Excerpt ->

*** Block opens ***

2

I'm trying to link 2 columns (on 2 separate tables) together so that if every word in one column is contained in the other then they will match.

For example, the following values should match:

Paul Smith|Paul Andrew Smith
Paul Smith|Paul Andrew William Smith
Paul William Smith|Paul Andrew William Smith
Paul Andrew Smith|Paul Smith

but the following should NOT be matched:

Paul William Smith|Paul Andrew Smith

I'm using SQL Server 2016.

I'd like to do this with a SELECT query. I have a vague idea of using the string_split function (on spaces), cross applying the 2 tables then using the MAX function but this would create several millions of rows if I'm dealing with just a few thousand names so it wouldn't be very efficient.

Sample data:

DROP TABLE IF EXISTS #TEMP1
DROP TABLE IF EXISTS #TEMP2

CREATE TABLE #TEMP1 (NAME NVARCHAR(300))

*** Block closes ***

What you should do ->
Using the forum post on matching names across two tables, please answer these:
(a) Which value is listed as one that should NOT be matched with "Paul William Smith"?
(b) What version of SQL Server does the writer use?
(c) On what would the string_split function split?

Given records ->
*** Block opens ***

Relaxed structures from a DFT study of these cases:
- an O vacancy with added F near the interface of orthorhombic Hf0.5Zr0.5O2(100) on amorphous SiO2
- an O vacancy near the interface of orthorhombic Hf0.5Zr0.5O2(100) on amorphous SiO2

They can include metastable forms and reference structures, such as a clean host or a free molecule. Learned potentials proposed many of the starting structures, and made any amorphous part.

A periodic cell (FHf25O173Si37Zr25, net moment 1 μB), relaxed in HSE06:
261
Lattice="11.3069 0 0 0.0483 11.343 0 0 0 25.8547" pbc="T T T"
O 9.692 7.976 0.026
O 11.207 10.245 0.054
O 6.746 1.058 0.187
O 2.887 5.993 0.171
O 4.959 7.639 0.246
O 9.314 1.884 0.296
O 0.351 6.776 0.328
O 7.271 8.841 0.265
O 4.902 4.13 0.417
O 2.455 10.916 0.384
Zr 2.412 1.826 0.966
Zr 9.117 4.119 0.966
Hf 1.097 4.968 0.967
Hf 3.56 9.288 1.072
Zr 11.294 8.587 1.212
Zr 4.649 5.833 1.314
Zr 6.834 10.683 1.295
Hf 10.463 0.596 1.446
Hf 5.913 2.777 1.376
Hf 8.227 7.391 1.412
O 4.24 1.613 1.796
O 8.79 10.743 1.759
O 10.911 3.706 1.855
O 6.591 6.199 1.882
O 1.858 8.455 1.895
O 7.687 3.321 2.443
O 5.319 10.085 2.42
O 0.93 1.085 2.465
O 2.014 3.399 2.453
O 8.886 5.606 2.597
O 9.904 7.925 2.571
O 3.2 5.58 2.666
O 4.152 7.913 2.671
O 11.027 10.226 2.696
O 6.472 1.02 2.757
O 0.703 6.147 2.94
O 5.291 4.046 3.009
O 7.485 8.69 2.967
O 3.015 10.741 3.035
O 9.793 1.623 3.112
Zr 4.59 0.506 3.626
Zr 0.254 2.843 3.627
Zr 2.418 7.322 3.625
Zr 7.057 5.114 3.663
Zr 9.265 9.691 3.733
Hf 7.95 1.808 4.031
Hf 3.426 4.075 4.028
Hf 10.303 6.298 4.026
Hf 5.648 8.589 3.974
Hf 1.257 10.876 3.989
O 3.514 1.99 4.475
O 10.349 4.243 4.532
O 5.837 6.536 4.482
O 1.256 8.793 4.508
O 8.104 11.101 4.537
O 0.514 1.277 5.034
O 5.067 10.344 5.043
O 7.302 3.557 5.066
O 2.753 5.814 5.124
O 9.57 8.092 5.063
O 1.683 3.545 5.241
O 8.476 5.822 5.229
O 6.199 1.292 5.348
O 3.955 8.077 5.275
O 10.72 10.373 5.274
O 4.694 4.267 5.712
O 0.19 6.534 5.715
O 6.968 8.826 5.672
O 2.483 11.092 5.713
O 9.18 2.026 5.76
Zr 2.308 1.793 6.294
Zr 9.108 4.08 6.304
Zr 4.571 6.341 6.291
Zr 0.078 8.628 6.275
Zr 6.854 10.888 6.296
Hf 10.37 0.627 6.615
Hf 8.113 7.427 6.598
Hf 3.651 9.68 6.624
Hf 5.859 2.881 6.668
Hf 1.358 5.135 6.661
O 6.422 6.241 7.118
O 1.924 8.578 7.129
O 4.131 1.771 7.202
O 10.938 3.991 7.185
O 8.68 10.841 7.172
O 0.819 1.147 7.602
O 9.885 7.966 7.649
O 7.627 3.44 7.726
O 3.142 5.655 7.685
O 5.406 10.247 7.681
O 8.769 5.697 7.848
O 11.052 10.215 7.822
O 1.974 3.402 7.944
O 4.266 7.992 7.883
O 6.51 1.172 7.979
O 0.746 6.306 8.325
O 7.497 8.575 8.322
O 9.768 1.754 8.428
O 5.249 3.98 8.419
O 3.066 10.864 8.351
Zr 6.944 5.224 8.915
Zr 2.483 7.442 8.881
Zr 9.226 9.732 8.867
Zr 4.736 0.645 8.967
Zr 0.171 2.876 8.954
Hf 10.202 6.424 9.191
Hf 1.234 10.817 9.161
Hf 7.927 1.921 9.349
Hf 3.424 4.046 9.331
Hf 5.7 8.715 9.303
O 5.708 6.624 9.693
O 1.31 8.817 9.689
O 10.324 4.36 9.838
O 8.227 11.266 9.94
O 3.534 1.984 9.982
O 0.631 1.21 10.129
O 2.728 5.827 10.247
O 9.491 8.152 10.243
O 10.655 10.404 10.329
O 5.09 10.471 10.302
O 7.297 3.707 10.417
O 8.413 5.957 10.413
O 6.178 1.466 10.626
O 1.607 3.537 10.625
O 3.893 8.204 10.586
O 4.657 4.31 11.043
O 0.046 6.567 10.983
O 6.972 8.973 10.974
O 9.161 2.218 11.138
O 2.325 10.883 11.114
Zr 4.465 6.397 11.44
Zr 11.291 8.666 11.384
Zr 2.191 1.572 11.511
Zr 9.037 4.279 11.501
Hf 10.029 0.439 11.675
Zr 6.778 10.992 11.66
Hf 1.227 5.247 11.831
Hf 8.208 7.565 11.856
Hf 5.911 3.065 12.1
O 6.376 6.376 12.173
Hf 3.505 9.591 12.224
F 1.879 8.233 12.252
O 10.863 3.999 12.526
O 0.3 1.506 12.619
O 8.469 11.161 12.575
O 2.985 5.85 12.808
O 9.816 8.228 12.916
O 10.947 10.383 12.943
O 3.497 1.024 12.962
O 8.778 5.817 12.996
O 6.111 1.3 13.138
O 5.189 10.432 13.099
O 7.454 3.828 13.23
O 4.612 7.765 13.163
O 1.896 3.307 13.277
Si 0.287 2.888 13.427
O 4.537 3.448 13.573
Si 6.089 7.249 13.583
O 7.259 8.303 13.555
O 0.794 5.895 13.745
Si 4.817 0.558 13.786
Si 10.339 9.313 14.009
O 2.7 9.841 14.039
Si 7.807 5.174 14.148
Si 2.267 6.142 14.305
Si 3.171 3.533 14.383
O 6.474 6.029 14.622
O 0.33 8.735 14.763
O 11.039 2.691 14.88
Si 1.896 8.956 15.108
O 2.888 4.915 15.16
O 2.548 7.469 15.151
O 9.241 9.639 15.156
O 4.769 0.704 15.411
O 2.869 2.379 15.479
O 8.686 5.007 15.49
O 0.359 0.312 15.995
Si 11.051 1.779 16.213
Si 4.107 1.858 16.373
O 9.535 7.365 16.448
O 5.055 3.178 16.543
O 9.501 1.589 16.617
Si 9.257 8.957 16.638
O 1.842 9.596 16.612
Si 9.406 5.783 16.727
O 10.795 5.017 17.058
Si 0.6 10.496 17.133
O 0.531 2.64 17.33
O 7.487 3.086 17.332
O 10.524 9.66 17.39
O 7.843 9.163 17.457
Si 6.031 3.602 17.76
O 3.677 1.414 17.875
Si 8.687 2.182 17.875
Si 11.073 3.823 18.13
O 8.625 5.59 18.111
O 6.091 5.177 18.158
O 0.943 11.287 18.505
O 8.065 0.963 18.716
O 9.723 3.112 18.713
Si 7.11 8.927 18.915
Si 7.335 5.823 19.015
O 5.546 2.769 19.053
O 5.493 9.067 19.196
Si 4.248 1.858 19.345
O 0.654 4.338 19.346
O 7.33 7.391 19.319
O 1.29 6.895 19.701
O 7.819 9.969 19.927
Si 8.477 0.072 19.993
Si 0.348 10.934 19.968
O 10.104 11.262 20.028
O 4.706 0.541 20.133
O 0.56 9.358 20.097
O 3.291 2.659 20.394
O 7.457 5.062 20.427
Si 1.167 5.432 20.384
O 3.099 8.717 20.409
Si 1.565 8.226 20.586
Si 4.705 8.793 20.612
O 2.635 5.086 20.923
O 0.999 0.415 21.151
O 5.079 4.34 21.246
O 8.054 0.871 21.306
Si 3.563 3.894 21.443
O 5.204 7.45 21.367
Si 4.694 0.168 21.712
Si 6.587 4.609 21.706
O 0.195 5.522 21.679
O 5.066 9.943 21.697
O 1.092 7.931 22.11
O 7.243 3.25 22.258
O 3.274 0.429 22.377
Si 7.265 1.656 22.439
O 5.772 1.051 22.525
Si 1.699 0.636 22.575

*** Block closes ***

Solution to this task ->
(a) Paul Andrew Smith
(b) SQL Server 2016
(c) Spaces